EXERCISE PASSAGE —
....................
First auxiliary request:

As regards the feature "provides a barrier": this was not a clear feature, and could not be put into practice by the skilled person as the description provided no information on how to provide this barrier. As regards the feature "prevents liquid spreading": this feature was only part of the actual feature disclosed, as it did not specify in which direction the liquid spreading should be considered.

Second auxiliary request:

As a disclaimer in relation to D1 the feature "non apertured" should not be allowed because disclaimers were only acceptable to avoid state of the art which was accidentally novelty destroying. In the present case, however, D1 was also important for assessing inventive step. Further, disclaimers were only allowable to disclaim specific values or parts of ranges from a range claimed. This presupposed a range having been disclosed in the claim, which was not the case here.

As a negative feature it should not be allowed according to the principles set out in decision T 170/87; but even if allowed it could not distinguish claim 1 from D26.

The feature "highly compressed" could not distinguish the second layer from the one disclosed in D26 as it was a feature without a specific meaning.
....................
WORK ORDER —
In the passage on the auxiliary requests, which decision sets out the principles under which the negative feature should not be allowed?

DATASET —
....................
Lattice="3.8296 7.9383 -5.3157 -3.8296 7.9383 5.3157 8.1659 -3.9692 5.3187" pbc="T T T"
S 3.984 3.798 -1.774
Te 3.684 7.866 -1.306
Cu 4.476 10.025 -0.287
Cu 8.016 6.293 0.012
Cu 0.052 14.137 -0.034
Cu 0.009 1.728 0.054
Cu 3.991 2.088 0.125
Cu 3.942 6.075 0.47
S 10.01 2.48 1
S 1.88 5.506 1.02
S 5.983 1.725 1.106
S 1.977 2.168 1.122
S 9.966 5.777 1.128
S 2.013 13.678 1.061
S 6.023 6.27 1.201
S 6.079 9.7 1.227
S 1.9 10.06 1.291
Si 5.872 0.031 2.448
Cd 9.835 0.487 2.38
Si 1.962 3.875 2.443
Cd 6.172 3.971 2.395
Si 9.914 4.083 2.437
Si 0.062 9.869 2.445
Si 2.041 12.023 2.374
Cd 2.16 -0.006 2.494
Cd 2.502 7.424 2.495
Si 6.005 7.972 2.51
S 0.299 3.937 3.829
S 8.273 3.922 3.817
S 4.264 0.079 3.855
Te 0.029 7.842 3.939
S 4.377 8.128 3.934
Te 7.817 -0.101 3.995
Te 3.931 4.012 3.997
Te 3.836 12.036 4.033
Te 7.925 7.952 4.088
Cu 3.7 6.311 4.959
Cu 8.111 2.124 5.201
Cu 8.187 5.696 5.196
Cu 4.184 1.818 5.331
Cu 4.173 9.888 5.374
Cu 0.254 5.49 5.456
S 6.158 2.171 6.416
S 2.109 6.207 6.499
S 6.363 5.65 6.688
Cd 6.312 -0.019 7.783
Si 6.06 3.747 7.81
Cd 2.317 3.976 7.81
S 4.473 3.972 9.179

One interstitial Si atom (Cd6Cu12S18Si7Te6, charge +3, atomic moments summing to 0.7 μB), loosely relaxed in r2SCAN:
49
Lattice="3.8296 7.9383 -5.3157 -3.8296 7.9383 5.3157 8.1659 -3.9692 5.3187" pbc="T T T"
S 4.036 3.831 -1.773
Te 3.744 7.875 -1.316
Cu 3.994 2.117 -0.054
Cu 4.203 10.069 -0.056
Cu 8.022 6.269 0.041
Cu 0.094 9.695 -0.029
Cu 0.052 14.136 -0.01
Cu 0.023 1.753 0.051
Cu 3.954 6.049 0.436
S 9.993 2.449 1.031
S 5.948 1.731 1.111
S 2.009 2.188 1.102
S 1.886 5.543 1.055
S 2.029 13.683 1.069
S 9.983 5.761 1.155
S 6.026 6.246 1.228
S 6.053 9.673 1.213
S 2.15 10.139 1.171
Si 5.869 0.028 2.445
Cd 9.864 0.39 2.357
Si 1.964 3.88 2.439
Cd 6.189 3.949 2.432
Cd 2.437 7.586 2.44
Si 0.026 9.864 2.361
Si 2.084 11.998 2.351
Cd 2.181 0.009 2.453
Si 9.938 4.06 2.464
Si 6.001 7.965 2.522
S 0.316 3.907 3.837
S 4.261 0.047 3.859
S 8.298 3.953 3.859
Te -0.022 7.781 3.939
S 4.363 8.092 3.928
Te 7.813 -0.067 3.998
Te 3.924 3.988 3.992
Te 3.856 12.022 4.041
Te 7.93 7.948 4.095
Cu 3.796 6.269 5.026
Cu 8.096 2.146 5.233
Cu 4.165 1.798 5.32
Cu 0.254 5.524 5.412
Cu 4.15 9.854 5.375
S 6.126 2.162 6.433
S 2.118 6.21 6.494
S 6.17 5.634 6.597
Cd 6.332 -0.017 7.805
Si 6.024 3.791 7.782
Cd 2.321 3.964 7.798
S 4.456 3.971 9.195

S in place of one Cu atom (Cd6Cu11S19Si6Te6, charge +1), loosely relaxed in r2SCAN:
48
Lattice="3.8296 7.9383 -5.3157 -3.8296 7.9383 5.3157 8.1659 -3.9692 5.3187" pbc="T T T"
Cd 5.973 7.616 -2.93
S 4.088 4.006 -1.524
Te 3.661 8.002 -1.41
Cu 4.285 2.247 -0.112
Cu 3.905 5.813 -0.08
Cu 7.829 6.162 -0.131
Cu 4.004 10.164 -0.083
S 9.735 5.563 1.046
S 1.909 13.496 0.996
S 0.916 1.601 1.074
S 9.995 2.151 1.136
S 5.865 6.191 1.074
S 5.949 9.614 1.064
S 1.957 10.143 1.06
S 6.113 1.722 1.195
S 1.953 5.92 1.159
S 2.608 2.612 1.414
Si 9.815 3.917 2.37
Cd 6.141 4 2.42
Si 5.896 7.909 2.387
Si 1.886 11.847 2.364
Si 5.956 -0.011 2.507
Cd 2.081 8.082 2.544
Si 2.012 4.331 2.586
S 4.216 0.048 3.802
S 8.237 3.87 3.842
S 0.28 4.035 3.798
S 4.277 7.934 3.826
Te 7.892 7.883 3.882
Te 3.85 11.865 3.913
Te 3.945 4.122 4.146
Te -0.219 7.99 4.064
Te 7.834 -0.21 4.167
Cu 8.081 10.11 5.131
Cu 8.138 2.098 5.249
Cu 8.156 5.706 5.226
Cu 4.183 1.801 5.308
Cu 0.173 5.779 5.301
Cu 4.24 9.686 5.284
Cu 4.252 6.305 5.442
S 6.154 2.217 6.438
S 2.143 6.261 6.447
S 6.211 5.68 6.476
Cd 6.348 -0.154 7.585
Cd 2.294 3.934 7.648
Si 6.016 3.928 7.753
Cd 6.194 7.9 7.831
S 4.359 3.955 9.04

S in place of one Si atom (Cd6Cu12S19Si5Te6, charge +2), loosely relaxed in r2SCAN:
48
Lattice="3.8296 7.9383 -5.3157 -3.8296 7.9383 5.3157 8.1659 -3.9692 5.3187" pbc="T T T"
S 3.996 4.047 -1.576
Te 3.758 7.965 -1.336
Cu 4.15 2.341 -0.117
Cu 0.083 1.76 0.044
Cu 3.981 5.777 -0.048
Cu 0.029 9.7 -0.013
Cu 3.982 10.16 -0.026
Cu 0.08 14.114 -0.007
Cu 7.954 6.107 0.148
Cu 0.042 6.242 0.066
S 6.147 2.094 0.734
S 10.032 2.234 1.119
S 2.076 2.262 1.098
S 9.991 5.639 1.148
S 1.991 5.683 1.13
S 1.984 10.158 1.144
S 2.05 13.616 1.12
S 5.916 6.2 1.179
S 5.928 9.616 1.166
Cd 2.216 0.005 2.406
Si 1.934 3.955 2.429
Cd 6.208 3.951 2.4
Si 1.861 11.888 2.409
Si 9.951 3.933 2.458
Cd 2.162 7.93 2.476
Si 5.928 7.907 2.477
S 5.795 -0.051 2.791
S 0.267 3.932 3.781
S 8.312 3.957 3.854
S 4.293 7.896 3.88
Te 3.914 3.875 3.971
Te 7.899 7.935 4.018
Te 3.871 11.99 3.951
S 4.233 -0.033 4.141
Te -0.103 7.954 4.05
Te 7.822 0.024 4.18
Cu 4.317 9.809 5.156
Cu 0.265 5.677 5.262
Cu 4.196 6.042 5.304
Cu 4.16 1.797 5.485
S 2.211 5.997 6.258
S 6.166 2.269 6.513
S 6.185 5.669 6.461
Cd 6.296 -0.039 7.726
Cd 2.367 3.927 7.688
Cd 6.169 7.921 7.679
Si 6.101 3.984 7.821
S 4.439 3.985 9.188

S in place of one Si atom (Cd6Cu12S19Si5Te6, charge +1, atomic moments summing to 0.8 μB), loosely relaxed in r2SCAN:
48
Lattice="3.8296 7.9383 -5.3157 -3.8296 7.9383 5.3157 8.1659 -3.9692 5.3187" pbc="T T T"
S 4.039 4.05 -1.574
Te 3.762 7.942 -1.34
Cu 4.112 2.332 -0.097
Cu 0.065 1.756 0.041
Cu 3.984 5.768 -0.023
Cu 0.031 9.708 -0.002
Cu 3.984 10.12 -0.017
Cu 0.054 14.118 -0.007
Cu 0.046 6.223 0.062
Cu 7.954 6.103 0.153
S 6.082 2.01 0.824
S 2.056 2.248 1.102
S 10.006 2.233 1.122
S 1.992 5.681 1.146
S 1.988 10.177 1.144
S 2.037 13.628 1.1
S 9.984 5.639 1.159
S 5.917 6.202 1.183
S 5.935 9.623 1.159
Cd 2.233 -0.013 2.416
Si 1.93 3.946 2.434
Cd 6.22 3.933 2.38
....................
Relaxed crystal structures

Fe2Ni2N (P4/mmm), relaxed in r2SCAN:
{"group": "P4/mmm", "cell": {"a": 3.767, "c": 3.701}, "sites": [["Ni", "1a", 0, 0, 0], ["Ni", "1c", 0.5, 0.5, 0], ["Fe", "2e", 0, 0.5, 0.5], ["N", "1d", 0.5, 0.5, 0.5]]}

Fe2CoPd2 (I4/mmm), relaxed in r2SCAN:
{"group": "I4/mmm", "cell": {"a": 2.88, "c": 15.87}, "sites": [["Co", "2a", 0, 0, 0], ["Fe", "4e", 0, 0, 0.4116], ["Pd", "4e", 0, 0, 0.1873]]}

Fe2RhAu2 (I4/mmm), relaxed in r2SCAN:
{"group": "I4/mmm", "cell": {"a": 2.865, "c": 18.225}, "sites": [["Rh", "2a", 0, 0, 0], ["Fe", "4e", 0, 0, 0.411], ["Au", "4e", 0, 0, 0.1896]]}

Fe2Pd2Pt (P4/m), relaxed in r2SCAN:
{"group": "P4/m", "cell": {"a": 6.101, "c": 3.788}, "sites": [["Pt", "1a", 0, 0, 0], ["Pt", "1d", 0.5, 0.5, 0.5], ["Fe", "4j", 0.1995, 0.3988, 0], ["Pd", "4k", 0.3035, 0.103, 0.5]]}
....................
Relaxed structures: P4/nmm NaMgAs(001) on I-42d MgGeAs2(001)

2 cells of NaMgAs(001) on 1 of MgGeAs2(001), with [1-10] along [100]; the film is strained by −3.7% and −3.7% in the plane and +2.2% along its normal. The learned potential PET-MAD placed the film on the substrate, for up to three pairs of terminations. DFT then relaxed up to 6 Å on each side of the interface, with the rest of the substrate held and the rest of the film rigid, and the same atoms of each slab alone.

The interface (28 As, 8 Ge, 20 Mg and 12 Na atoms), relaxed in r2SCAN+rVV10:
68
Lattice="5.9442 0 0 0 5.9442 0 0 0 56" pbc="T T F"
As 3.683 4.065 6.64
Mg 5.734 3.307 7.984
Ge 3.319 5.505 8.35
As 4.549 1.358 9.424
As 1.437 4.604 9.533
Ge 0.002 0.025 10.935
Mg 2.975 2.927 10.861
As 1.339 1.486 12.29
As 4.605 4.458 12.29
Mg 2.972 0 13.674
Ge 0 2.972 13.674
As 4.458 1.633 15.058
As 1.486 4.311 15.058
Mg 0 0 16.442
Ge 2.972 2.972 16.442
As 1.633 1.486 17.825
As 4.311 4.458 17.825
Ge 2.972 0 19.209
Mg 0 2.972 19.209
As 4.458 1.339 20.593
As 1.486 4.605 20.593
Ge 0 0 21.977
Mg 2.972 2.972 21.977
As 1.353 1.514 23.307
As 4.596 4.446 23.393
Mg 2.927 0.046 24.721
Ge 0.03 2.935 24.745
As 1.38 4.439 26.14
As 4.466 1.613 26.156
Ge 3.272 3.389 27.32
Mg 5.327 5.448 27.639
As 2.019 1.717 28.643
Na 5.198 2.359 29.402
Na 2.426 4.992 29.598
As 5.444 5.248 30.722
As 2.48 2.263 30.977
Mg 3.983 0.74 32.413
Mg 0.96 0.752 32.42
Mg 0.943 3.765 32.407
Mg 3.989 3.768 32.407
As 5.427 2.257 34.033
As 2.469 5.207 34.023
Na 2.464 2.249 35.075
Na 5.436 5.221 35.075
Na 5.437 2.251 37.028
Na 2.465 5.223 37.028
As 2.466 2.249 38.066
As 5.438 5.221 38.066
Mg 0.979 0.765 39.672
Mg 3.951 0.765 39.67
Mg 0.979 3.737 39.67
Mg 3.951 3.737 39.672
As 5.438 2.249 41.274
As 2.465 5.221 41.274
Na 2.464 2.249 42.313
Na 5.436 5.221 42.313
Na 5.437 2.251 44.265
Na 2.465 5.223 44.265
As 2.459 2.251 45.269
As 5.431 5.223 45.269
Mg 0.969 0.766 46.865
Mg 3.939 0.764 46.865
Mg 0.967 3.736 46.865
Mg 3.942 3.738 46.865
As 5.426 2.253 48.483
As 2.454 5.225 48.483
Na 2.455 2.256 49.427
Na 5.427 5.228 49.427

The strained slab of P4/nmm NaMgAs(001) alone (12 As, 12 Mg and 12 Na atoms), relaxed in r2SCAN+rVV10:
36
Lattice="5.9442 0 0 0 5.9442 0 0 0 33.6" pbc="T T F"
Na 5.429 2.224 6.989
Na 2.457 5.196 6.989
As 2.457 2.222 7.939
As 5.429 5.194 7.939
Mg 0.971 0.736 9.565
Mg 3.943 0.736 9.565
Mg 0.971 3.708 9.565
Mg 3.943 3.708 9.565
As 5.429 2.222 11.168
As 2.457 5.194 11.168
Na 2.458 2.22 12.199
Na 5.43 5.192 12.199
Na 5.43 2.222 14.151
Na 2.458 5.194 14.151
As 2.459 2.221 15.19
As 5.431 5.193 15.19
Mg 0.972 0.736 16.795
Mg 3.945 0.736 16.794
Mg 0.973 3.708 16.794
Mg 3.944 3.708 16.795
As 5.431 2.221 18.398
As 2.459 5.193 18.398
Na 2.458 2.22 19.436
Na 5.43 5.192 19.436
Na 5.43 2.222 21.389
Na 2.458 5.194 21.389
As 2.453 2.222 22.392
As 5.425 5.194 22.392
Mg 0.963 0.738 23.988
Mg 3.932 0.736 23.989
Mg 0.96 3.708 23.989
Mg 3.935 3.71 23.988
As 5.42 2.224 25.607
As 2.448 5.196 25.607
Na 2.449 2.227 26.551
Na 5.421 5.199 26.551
....................
EXERCISE OUTPUT —
Decision T 170/87.